On a Christian pilgrimage with her church group, Kristin Toorop looks up to Calvary and her eyes open wide.
She listens as tour guide Gloria Harrington tells the story of where Christ was crucified, with Mary Magdalene kneeling at his feet.
"I'm sure you recognize the scene of Jesus on the cross, between two thieves," Harrington says, before leading the group to take a closer look. "Let's go up to Calvary."
But this is not the sacred Church of the Holy Sepulcher in Jerusalem, where Christian tradition says Jesus was crucified and resurrected. Rather, it's a replica of Calvary, hidden in a leafy neighborhood in Washington.
For nearly 112 years, Mount St. Sepulchre in D.C. has been home to a Franciscan monastery and its Memorial Church of the Holy Sepulcher — complete with replicas of Jesus' tomb and other holy sites. About 25,000 people visit each year to see its shrines representing the holiest places in Christianity.
During her first visit in October, Toorop, a 43-year-old accountant from Philadelphia, said she was more than impressed.
"To be honest, I think this place is better than the National Cathedral," she said, walking through the Byzantine-style church located across town from the well-known Episcopal cathedral that often hosts presidents and national events.
"This place is more spiritual," Toorop said. "I feel closer to Jesus and to his story and to the pain and suffering he went through because there's these relics here."
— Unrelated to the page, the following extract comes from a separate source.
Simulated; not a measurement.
{"formula": "CsInNpF6", "space_group": "P312", "property": "relaxed structure and formation energy", "method": {"name": "r²SCAN+U (U = 1 eV on Np)", "program": "dft", "known_error": "On 18 oxides and halides of Np and Pu in our tests, each left out of the fit of its elements' energies, it missed measured formation enthalpies by 0.04 eV per atom on average, but, partly against estimated enthalpies, it put some halides 0.05 to 0.27 too low."}, "notes": ["A learned potential took the relaxation's first steps, and DFT finished it. No distortion of lower symmetry was looked for, except any that an order of spins or orbitals brings, so the crystal may be unstable against one.", "The values with spin–orbit coupling rest on a further run, with no atom moved and the spins started along c. All the others leave it out.", "The hull is built from a list of measured and predicted phases of these elements, in the same method. Most of those were relaxed by a learned potential and then loosely by DFT, which in a few left the potential's cell as it was.", "The energies of the metals with a U, and of O₂, F₂ and Cl₂, each have a shift that is fitted to measured formation enthalpies.", "In our tests on halides, partly against estimated enthalpies, the method favoured trivalent Np too much, by up to 0.25 eV per atom, which bears on the energy above the hull.", "The formation energy is relative to bcc Cs, tetragonal In, Np's fitted energy and F₂'s fitted energy.", "Our list of phases has no other structure of this formula, so none was compared.", "The moments on neptunium are the spins alone, without the orbital moment, which opposes the spin and is usually as large or larger. The real moments on neptunium, and their order, may be quite different, or they may vanish.", "Neptunium has no stable isotope, so this crystal is radioactive.", "The formation energy isn't corrected for spin–orbit coupling.", "In our tests on NpO₂ and PuO₂, the gap in r²SCAN+U was 0.9 to 1.4 eV too narrow (against the measured gaps in McCleskey et al., J. Appl. Phys. 113, 013515, 2013).", "With spin–orbit coupling a gap in r²SCAN+U is usually too narrow, so it needn't be nearer the real one than the gap without.", "r²SCAN+U can choose the wrong magnetic order, or give one to a crystal that really has none."], "caution": "Some of these results are doubtful; see the notes after them.", "values": {"formation_energy_eV_per_atom": -3.237, "energy_above_hull_meV_per_atom": 182, "band_gap_eV": 2.76, "gap_is_direct": true, "least_direct_gap_eV": 2.76, "density_g_per_cm3": 4.42, "volume_Å3_per_atom": 25.01, "magnetic_order": "ferromagnetic", "kind_of_order_is_decided_in_this_method": false, "net_moment_μB_per_formula_unit": 3.0, "band_gap_with_spin_orbit_eV": 2.63, "dimensions_of_bonding": 3, "is_polar": false, "nearest_neighbours_Å": {"Np–F": 2.18, "In–F": 2.73, "Cs–F": 3.03}, "neighbours": {"Cs": "6 F at 3.03 Å [CsF₆ octahedron, angles 77 to 97°]", "In": "6 F at 2.73 Å", "Np": "6 F at 2.18 Å [NpF₆ octahedron, angles 84 to 93°]", "F": "1 Np at 2.18 Å, 1 In at 2.73 Å and 1 Cs at 3.03 Å"}, "shortest_distances_of_other_pairs_Å": {"In–Np": 3.92}, "lowest_mixture_of_other_formulas": [{"formula": "NpF3", "space_group": "P6_3cm", "share_of_atoms": 0.444, "formation_energy_eV_per_atom": -4.209, "structure_is_by_analogy": true}, {"formula": "Cs2InF5", "space_group": "Pnma", "share_of_atoms": 0.381, "formation_energy_eV_per_atom": -2.997, "structure_is_by_analogy": true}, {"formula": "CsIn2F6", "space_group": "Cm", "share_of_atoms": 0.143, "formation_energy_eV_per_atom": -2.844, "structure_is_from": "our own calculations"}, {"formula": "In", "share_of_atoms": 0.032}], "energy_above_that_mixture_meV_per_atom": 182}, "structure": {"cell": {"a": 6.795, "c": 5.629}, "sites": [["Cs", "1a", 0, 0, 0], ["In", "1d", "1/3", "2/3", 0.5], ["Np", "1f", "2/3", "1/3", 0.5], ["F", "6l", 0.4023, 0.0593, 0.7094]], "relaxed_in": "r²SCAN+U (U = 1 eV on Np)", "before_relaxation": {"source": "a calculated one from the Alexandria database", "space_group": "P312", "cell": {"a": 6.839, "c": 5.693}, "sites": [["Cs", "1a", 0, 0, 0], ["In", "1d", "1/3", "2/3", 0.5], ["Np", "1f", "2/3", "1/3", 0.5], ["F", "6l", 0.4035, 0.0619, 0.7079]]}}, "notes_on_the_results": {"notes": ["The lowest orders that were compared lie within 1 meV per magnetic atom of each other, so in this method the crystal would order only below about 10 K, if at all, unless other pairs of spins couple more strongly.", "Through its 6 F, In shares edges with 3 Np. Through its 6 F, Np shares edges with 3 In. That count leaves out Cs.", "The magnetic order is undecided, since the lowest states are too close to rank with confidence.", "The gap depends on the order: in r²SCAN+U and on the same k-points, another state, with opposed spins and no net moment, has a gap that is 0.06 eV wider.", "Occupations of the f shells' natural orbitals, out of 1 for each spin, with U = 1 eV on Np: Np, majority 1.00 × 3, 0.12, 0.11 × 2, 0.00 and minority 0.10, 0.09 × 2, 0.03 × 3, 0.00. These 5f orbitals are found without spin–orbit coupling, which would mix them, so the real states are combinations of them.", "The electrons with a U may settle in several states, and this is the lowest that a search found in this cell.", "The band gap is direct, at A. Both edges of the gap belong to the majority spin. The conduction bands are as low at L, to within 0.01 eV."]}, "run_times": {"relaxation_and_ground_state": ["The learned potential PET-OMat, first guess at the structure, which DFT may not use (9 atoms): 12 s on 4 vCPUs (AMD EPYC).", "r²SCAN+U single point, 7 runs: from 17 s (9 atoms, 36 k-points, light settings) to 43 s (9 atoms, 4×4×4 k-mesh, spin-polarised) on 4 vCPUs (Intel Xeon), summing to 3.1 min.", "r²SCAN+U single point, 2 runs (18 atoms, 32 k-points, spin-polarised, light settings): 16 to 19 s each on 16 vCPUs (Intel Xeon).", "r²SCAN+U search for the lowest filling of the orbitals, 2 runs (9 atoms, 12 k-points, spin-polarised, light settings): 13 to 56 s each on 4 vCPUs (Intel Xeon).", "r²SCAN+U relaxation (9 atoms, 4×4×4 k-mesh, spin-polarised, 12 steps): 4.8 min on 4 vCPUs (Intel Xeon).", "r²SCAN+U relaxation, 2 runs (spin-polarised, 2 steps): 63 s (9 atoms, 252 k-points) and 1.8 min (18 atoms, 126 k-points) on 16 vCPUs (Intel Xeon).", "r²SCAN+U single point with band energies (9 atoms, 252 k-points, bands at 46 k-points, spin-polarised): 45 s on 16 vCPUs (Intel Xeon).", "r²SCAN+U single point with band energies, 2 runs (9 atoms, spin-polarised): 43 s (36 k-points, bands at 13 k-points) and 1.8 min (252 k-points, bands at 15 k-points) on 4 vCPUs (Intel Xeon).", "r²SCAN+U+SOC single point with band energies, 2 runs (9 atoms, 36 k-points): 78 s (bands at 13 k-points) and 2.9 min (with a search for the band edges over many further k-points) on 16 vCPUs (Intel Xeon).", "Together these used 3.0 vCPU-hours."]}}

Her pilgrimage to the church with a busload of parishioners from Nativity of Our Lord Church in Warminster, Pa., came on the same day the Franciscan Order celebrated a remarkable moment — its 800th anniversary. The order was founded by St. Francis of Assisi, who traveled to Rome in 1209 to ask the pope's approval.
"They wanted to live the Gospel as literally as they could," said Father Jeremy Harrington, who heads the Washington monastery. That includes a simple life, serving others, with no real worldly possessions of their own.
Hundreds of friars have passed through the D.C. monastery over time, often in preparation to serve in the Holy Land where Franciscans serve as the Catholic Church's chief custodians of the holiest sites. It's also the place where Good Friday collections from all U.S. Catholic churches are sent before the Vatican distributes the money to support the Franciscans' work.
In the Holy Land, they try to foster peace and reconciliation among Muslims, Jews and other groups, Harrington said. They also strive to make the Gospel accessible to people in the tradition of St. Francis.
Harrington, 77, dressed in the friar's traditional brown robe, serves as guardian and commissary of the monastery. He's one of 20 who live there full-time, celebrating Mass twice daily and meeting together for morning and evening prayer. Other priests stay for shorter periods while studying at nearby Catholic University of America.
"We are the supply line for the friars in the Holy Land," Harrington said. "We recruit men to become Franciscans and go to serve there. We support them emotionally, spiritually and financially."
Their church is filled with intricate works of art and the unique to-scale replicas of various sites.
The site dates to 1897 when Father Godfrey Schilling purchased an old farm estate to build the monastery and church. He had returned from serving in the Holy Land and wanted to offer Americans a glimpse of those sites that many would never see in person.
Architect Aristide Leonori was hired to design the building, which was made in the shape of a Crusader Cross of Jerusalem. It incorporates the Byzantine style with Italian Romanesque elements.
Leonori also visited the Holy Land to take measurements and photographs of sites that were to be reproduced inside the church. Several artists created the colorful paintings, mosaics, stained glass and statues that adorn the altars and walls.
The details are exacting. The Altar of Calvary, for example, is set high in the church to show the actual height of Mount Calvary. Tour guides at the church said Jesus' body was taken to a tomb located the exact distance across the church where a replica of the tomb is situated. Stone from the real tomb in Jerusalem was sent for use in the D.C. replica, they said.
"I've never been over to the Holy Land. I've never traveled," said Debbie Schultheis, 41, a recent visitor from the Warminster, Pa., church. "But this gives you a nice documentation of Jesus' life."
On the basement level, visitors find replicas of the shrine at Nazareth dedicated to the Annunciation — when Mary learned she would bear the child of God — and the nativity in Bethlehem where Jesus was born.
There are also replicas of the catacombs in Rome with altars holding the real remains of St. Benignus, a second-century martyr put to death by the Roman emperor, and the body of St. Innocent, a child martyr, to show the persecution of early Christians.
Outside, the monastery's expansive gardens are filled with colorful roses and more replicas depicting the garden of Gethsemane, the tomb of the Virgin Mary, the Portiuncula Chapel that St. Francis restored and other sites.
The monastery is contemplating an expansion that could include private, solitary retreats on the wooded areas of its grounds to offer a place for prayer and reflection.
"That's our life," Harrington said, "to be people of peace."